Single-Master Replication (SMR)
In Single-Master Replication, changes, such as inserts, updates, and deletions to table rows are allowed to occur only in a designated master database. These changes are then replicated to tables in one or more slave databases. The replicated tables in the slave databases are not permitted to accept any changes, except from the designated master database. (This is also known as master-to-slave, or master/slave replication.)
Multi-Master Replication designates two or more databases in which tables with the same table definitions and initial row sets are created. Changes, such as inserts, updates, and deletions to table rows are allowed to occur in any of these databases. Changes to table rows in any given database are then replicated to their counterpart tables in every other database. In this scenario, each master is both readable and writeable. (This schema is close to the “clustering” form of data sharing because each node accepts read/write operations.)
Multi-Master-Single-Slave Replication (MMSSR)
Multi-Master-Single-Slave Replication (MMSSR) is basically the opposite of Single Master Replication (SMR). In this case, three or more master databases are designated in which tables with the same table definitions and initial row sets are created. Changes, such as inserts, updates, and deletions to table rows are allowed to occur in any of these master databases. Changes to table rows in any given master database are then replicated to their counterpart tables in a common slave database. This single slave is a backup node shared among all master the nodes, so it contains all of the data.
This method does have at least one limitation: each master must replicate only unique structures to the slave. For example, it’d be inappropriate to have the same table names on multiple master nodes.
Why does Trove need replication?
Most of the datastores currently supported by Trove have replication capabilities to fulfill various use cases such as scale out via read replicas, operational recovery (failover, fault tolerance), and offline backup. In order to be truly production ready, Trove needs to support easy configuration and management of these use cases.

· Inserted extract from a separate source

Calculated properties

With hybrid DFT (HSE06), we obtain for the (100) surface plane of layered antiperovskite Na₄OI₂ (11.6 Å film) a calculated minimum direct band gap of 3.303 eV. With DFT (LDA), we obtain for the (100) surface plane of Ti₂IrSi₂ in P4/mbm, No. 127 (6.1 Å film) an electronic density of states near the Fermi level (within about 0.2 eV) of 0.730 states/eV per atom. With HISS, we obtain for the (001) surface plane of Ba₂MgO₃ in C2/c, No. 15 (6.2 Å film) a calculated minimum direct band gap of 4.218 eV. Calculations on a neutral cobalt vacancy in Hf₂Co₂Pt₂ZnAl in P4̄m2, No. 115 (32-atom cell) with DFT (PBEsol) yield an electronic density of states near the Fermi level (within about 0.4 eV) of 0.554 states/eV per atom, an electron spin polarization in an energy window around EF of -7.60 %, a net spin magnetic moment per cell of 7.571 μ_B and a maximum atom-resolved spin moment of 1.154 μ_B. With DFT (LDA), we obtain for bismuth replacing tin in Sr₂Rh₃Sn in R3̄m, No. 166 (1 in 4) an electronic density of states near the Fermi level (within about 0.4 eV) of 0.630 states/eV per atom. Calculations on Ru₂Co₄NiPtAl₈ in I4/mmm, No. 139 with DFT (r2SCAN) yield an electronic density of states near the Fermi level (within about 0.4 eV) of 0.358 states/eV per atom, an arithmetic mean of the Voigt and Reuss shear moduli of 112.0 GPa, an E_Hill of 283.3 GPa, a maximum zone-centre vibrational frequency of the computational cell of 455.2 1/cm, an excess enthalpy over a mechanical mixture of P4/mmm RuCo₂NiAl₄ and P4/mmm RuCo₂PtAl₄ of 1.672 meV per atom and a Poisson's ratio (Voigt–Reuss–Hill average) of 0.264. Calculations on fluorine replacing oxygen (site 3 of 4) in BaGa₄O₇ in C2/c, No. 15 (1 in 14) with DFT (PBEsol) yield an energy of substitution of 0.80 eV. With vdW-DF-cx, we obtain for tin replacing gallium in GaB₄P₅ in R3m, No. 160 (1 in 4) (remark: doubtful: it includes the strain energy of another functional's geometry) an energy of substitution of 2.34 eV. Calculations on the (100) surface plane of Ca₂Pd₃ in P4/mbm, No. 127 (3.5 Å film) with DFT (PBEsol) (remark: doubtful) yield a workfunction of 3.17 eV. Calculations on Ca₂MgS₃ in P3̄m1, No. 164 with evGW@r²SCAN yield a calculated largest energy gap near the Fermi level of 4.913 eV and a calculated gap between the highest occupied and lowest unoccupied levels of 4.913 eV. Calculations on MnNiCu₂ in I4/mmm, No. 139 with DFT (PBEsol) yield a speed of sound (longitudinal, polycrystalline) of 5.483 km s⁻¹, a transverse wave speed cT in a polycrystalline solid of 2.801 km s⁻¹ and a Debye temperature derived from elastic moduli of 414.6 K. With r²SCAN+rVV10, we obtain for copper replacing platinum (next to 4 Mn and 8 Pt) in YMnPt₆ in P4/mmm, No. 123 (1 in 24) an electronic density of states near the Fermi level (within about 0.4 eV) of 0.663 states/eV per atom, an electron spin polarization in an energy window around EF of 5.68 % and a maximum atom-resolved spin moment of 4.205 μ_B.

Over time, all of these requirements should be evaluated; the goal of this proposal (and the blueprint behind it) is to focus on read replicas for scale out, and target the MySQL datastore. It is expected that implementation within this scope will occur for other datastores, and then the scope can be expanded to meet the remaining requirements.
A set of use cases can be found in the community roadmap, but some common use cases include:
Read/write scaling (SMR).
High availability (single zone, multiple datacenter).
Replication as the backup process (MMR).
Replication as a failover mechanism (MMSSR).